The central ground support collar 12a may be used with an adapter member 120, as is shown in FIGS. 13-14, or without an adapter member 120 as is shown in FIG. 15. The adapter member 120 is comprised of an outer adapter ring 122 that is sized to fit into and be held by the cylindrical wall 28a of the central ground support collar 12a, an inner adapter ring 124 that is sized to accept a post 18a of predetermined dimensions, and a plurality of support ribs 126 that join the inner adapter ring 124 to the outer adapter ring 122. The interior adapter ring could, of course, be fabricated to accept any shape post 18a so that an adapter member 120 could be provided for round posts 18a, square post 18a, T-shaped posts 18a, etc.

This alternative embodiment is approximately the same size and is used in the same way as is described with regard to the preferred embodiment, except an adapter member 120 is used to configure the ground stabilization apparatus 10a for a particular post 18a size rather than by adjusting the positions of the stabilization arms 14a.
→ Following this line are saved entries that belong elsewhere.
Compound	Space group	System	Method	Remark	Result	experiment
CuLa4Mg	P4/mmm, No. 123	-	HSE06 hybrid DFT	doubtful	density of states within about 0.2 eV of the Fermi energy 1.107 states/eV per atom	-
Nb2TaN5	Cmc21, No. 36	-	r2SCAN meta-GGA	-	mean clamped-ion dielectric constant 10.90; isotropically averaged refractive index n(λ → ∞) 3.301	-
AlPt2MgCa	I-4m2, No. 119	-	r2SCAN meta-GGA	-	c-axis resistivity scaling figure of merit (ρ_0λ) 11.48 10⁻¹⁶ Ω m²	-
Pb2Sn2SSe3	Pmm2	-1.5% uniaxial strain along [010]	r2SCAN meta-GGA	-	E_strained − E_unstrained 2.652 meV/atom; uniaxial stress σ (positive in tension) -2.088 GPa	-
Pt5Cd	P4/mmm	-	HSE12	-	mean atomic volume 15.7 A^3/atom	-
Sr4Ti3O10	I4/mmm	-	r2SCAN meta-GGA	-	lowest ω_opt(Γ) (< 0 if imaginary) 37.49 1/cm; mean clamped-ion dielectric constant 5.095; isotropically averaged refractive index n(λ → ∞) 2.257; optical anisotropy Δn (n_e − n_o) -0.039	electronic permittivity = 4.7 (powder, infrared reflectivity fit)
Al3PSb2	Imm2	+4.5% biaxial strain in the (001) plane	PBEsol+D3	-	mean atomic volume 26.8 A^3/atom	-
CrNi2Ag	P4/mmm	at 10 GPa	DFT (PBEsol)	-	calculated band gap E_g 0.00 eV	-
Zr3S4Se2	P3m1, No. 156	-	rVV10	without LO-TO splitting	top zone-centre optical mode 321 1/cm	-
Ag3ScLa2	P4/mmm, No. 123	-	WC	-	density of states within about 0.2 eV of the Fermi energy 1.056 states/eV per atom	-
KNaTiF6	P312	+3% biaxial strain in the (10-10) plane, other dimensions held	DFT-LDA	-	calculated E_g^dir 4.993 eV	-
AlB4N5	I-4m2	at 10 GPa	HSE06 hybrid DFT	-	calculated band gap E_g 4.64 eV	-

First-principles data

Formula, Symmetry, System, Functional, Result, observed
Mg3VRh4, #166, "Fe atom occupying a Rh lattice site (Fe_Rh) (next to 7 Mg, 6 Rh and 1 V), 1 in 16", r²SCAN, lattice constant a 4.341 Å; lattice constant c 20.96 Å; mean distance from the doped site to its 14 nearest neighbours 2.843 Å; change in volume per atom -0.300 %, -
Ba2In5Al3, #21, "Ga atom occupying an Al lattice site (Ga_Al) (5-fold site), 1 in 9", r²SCAN, lattice constant a 6.836 Å; lattice constant b 6.848 Å; lattice constant c 11.75 Å; mean distance from the doped site to its 5 nearest neighbours 2.772 Å; change in volume per atom -0.248 %, -
KNp2Se6, Immm, "Ba substituting for K, 1 in 4", GGA-PBEsol, lattice constant a 4.006 Å; lattice constant b 5.433 Å; lattice constant c 21.16 Å; mean distance from the doped site to its 8 nearest neighbours 3.290 Å; change in volume per atom -0.715 %, -
Cr4GeSe8, R-3m, "Mn substituting for Cr (site 2 of 2), 1 in 8", r²SCAN, lattice constant a 7.196 Å; lattice constant c 19.22 Å; mean distance from the doped site to its 6 nearest neighbours 2.499 Å; change in volume per atom 0.507 %, -
alpha-MoO3, -, "vanadium atom occupying a Mo lattice site, 12.5% V", rVV10, lattice constant a 14.25 Å; lattice constant b 3.710 Å; lattice constant c 3.881 Å; mean distance from the doped site to its 4 nearest neighbours 1.805 Å; change in volume per atom -0.734 %, -
Mn2Fe5Ni7, #123, "Ag atom occupying a Ni lattice site (Ag_Ni) (site 2 of 4), 14.3% Ag", GGA-PBEsol, lattice constant a 2.490 Å; lattice constant c 25.30 Å; mean distance from the doped site to its 12 nearest neighbours 2.685 Å; change in volume per atom 4.917 %, -
SnGe3Si, #8, -, r²SCAN, lattice constant a 13.59 Å; lattice constant b 4.104 Å; lattice constant c 10.05 Å, -
Pb3CdS4, #44, -, r2SCAN+rVV10, lattice constant a 3.998 Å; lattice constant b 8.321 Å; lattice constant c 11.95 Å, -
wolframite-type GaTaO4, P2/c, -, r²SCAN, lattice constant a 4.594 Å; lattice constant b 5.575 Å; lattice constant c 4.966 Å; β of the conventional cell 90.53 °, "a = 4.593, b = 5.569, c = 4.965 Å (298 K, synchrotron powder XRD, on the paper's own axes)"
GdCuO3, #167, "Zn atom occupying a Cu lattice site (Zn_Cu), 1 in 8", GGA-PBEsol, lattice constant a 5.450 Å; lattice constant c 12.57 Å; mean distance from the doped site to its 6 nearest neighbours 2.007 Å; change in volume per atom 0.910 %, -
LaCu4Ga6, #187, -, r²SCAN, lattice constant a 7.058 Å; lattice constant c 4.077 Å, -
Ti2Sn6S2AsSe13, #8, -, rVV10, lattice constant a 13.74 Å; lattice constant b 7.731 Å; lattice constant c 13.47 Å, -
YPt3P, #6, "S atom occupying a P lattice site (S_P), 1 in 6", r²SCAN, lattice constant a 3.976 Å; lattice constant b 3.981 Å; lattice constant c 5.493 Å; mean distance from the doped site to its 5 nearest neighbours 2.425 Å; change in volume per atom 0.234 %, -
RbCl2F, #8, "O atom occupying a F lattice site (O_F), 1 in 9", GGA-PBEsol, lattice constant a 8.363 Å; lattice constant b 4.642 Å; lattice constant c 6.585 Å; mean distance from the doped site to its nearest neighbour 1.616 Å; change in volume per atom -0.297 %, -
Ga3AlAs4, #115, -, r²SCAN, lattice constant a 4.013 Å; lattice constant c 11.31 Å, -
Ba5Bi2OTe, #123, "P atom occupying a Te lattice site (P_Te), 1 in 4", r²SCAN, lattice constant a 5.210 Å; lattice constant c 13.03 Å; mean distance from the doped site to its 6 nearest neighbours 3.352 Å; change in volume per atom -0.832 %, -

First-principles data

## Mn2FeB2 (Cmmm)
PBEsol results
frequency of the lowest Γ-point optical mode (negative values denote imaginary frequencies): 192.8 cm⁻¹

## ordered In0.4Al0.6P (I-4m2, No. 119), at a pressure of 3 GPa
GFN1-xTB (tight binding) results
atomic volume: 22.5 Å3/atom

The ground stabilization apparatus 10 is preferably made from a relatively rigid (but with some flexibility), non-breakable and high impact plastic such as high density polyethylene or polypropylene. Consideration should be given to the durability of the various materials in different temperature extremes, as the ground stabilization apparatus 10 can be used in climates where the ground freezes in the winter, as well as very warm climates. The ground stabilization apparatus 10 can also be made from an elongated metal section such as steel rebar; the pieces of which are bent and welded into the shape of the ground stabilization assembly.
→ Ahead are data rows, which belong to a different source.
Task: estimate the HSE06 result for AuLiRb2H6 [I4/mmm] (-0.5% axial strain in the [100] direction).
Answer: mean atomic volume 16.5 Å^3/atom

Task: estimate the PET-MAD-S 1.6 (machine-learned potential) result for Ga4NP2As [P3m1].
Answer: ΔH_f -0.31 eV atom⁻¹

Task: estimate the LDA result for IrFe2Mn3Si6 [C2/m] (remark: doubtful: it includes the strain energy of another functional's geometry).
Answer: ΔH_f -0.55 eV atom⁻¹

Q: What does r²SCAN give for rhombohedral vanadium(III) oxide?
A: The a-axis lattice constant is 4.981 angstrom, the unit cell dimension c is 14.04 angstrom, the ρ is 4.950 g/cc, the average nearest-neighbor distance is 1.974 angstrom, the smallest first-neighbour distance of oxygen is 1.974 angstrom and the distance from oxygen to the furthest atom in its first coordination sphere is 2.068 angstrom.
When it is measured, a = 4.954, c = 14.008 Å (karelianite) and the density is 4.87 g/cm³ (corundum, given as specific gravity).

Formula, Space group, System, Method, Remark, Result
Ge3Ni5, "C2/c, No. 15", -, r2SCAN, -, magnetization M 0.00 Bohr magnetons per atom
LiGeSi3As4, P2/m, -, r2SCAN+rVV10, -, weighted surface energy γ̄ (Wulff shape) 0.40 J m⁻²; fraction of the Wulff shape covered by the predominant {hkl} family 37 %; flatness of the equilibrium crystal shape 1.47; elongation of the equilibrium crystal habit 2.41; degree of sphericity of the equilibrium crystal habit 0.77; formation energy ΔEf for a 5 nm crystallite -0.103 eV per atom
Ca2F18Na3Th3, "I-43m, No. 217", (310) slab, r2SCAN+rVV10, perhaps lowered by a distortion, surface energy per unit area 0.80 J m⁻²
chalcopyrite-type LiN2P, -, -, r2SCAN+rVV10, -, elastic shear modulus 107 GPa; elastic modulus (E) 258 GPa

Computed values

Compound  Space group  Functional  Result
hexagonal SmNiZn  #189  DFT-r2SCAN  unscreened plasma energy of free electrons 3.74 eV; least unscreened plasma energy over polarisations 3.22 eV; lowest plasmon 13.32 eV; plasmonic quality −ε1/ε2 at 633 nm 0.16; sunlight absorbed by an opaque piece 36 %; daylight through a 10 nm film 22 %
La3IrIn  Cmmm  DFT-r2SCAN  interband ε2 (0.5 eV) 66; interband ε2 (0.75 eV) 49; interband ε2 (1 eV) 36; interband ε2 (1.25 eV) 26; interband ε2 (1.5 eV) 24; interband ε2 (2 eV) 18
monoclinic C₄H₆Mn₂O₆  #14  r²SCAN+U+rVV10  nearest neighbours (H–O) 0.96 Å; nearest neighbours (H–C) 1.09 Å; nearest neighbours (C–O) 1.25 Å; nearest neighbours (Mn–O) 2.16 Å
ZnSO4·H2O  C2/c  DFT-r2SCAN  mean electron effective mass 0.51 electron masses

To summarize some of the significant aspects of the present invention, the following comments are provided. First, it is evident that there has been a long felt need for practical improvements in installing posts at a ground location so that the lower end of the post is provided with a stable base to have substantial resistance to the tilting of the post. There is a very substantial quantity of posts installed yearly (worldwide), and yet (to the best knowledge of the applicant) the most common method of attempting to improve the stability of the post is to pour large quantity of concrete into a large post hole. This is costly, wasteful, and labor intensive and difficult to repair. Further, the analysis performed in connection with the present invention indicates that in large part the prior art concepts have been based on analyses rather different than those upon which the present invention are based. The present invention is not based upon a concept of simply expanding the underground surface area of the post. Rather, the present invention distributes the load at a location closer to the ground surface and distributes this laterally out into the surrounding earth at an upper location, thus effectively increasing the moment arm about which the forces within the soil are applied and increasing stability. Also, present analysis indicates that use of the present invention accomplishes this task more effectively, and yet in a less expensive and more convenient manner, and further with less material waste.

While this invention has been described in terms of its preferred embodiments, it is contemplated that persons reading the preceding description and studying the drawing will realize that various alterations, permutations and modifications thereof are possible. It is therefore intended that the following appended claims are interpreted as including all such alterations and modifications as fall within the true spirit and scope of the present invention.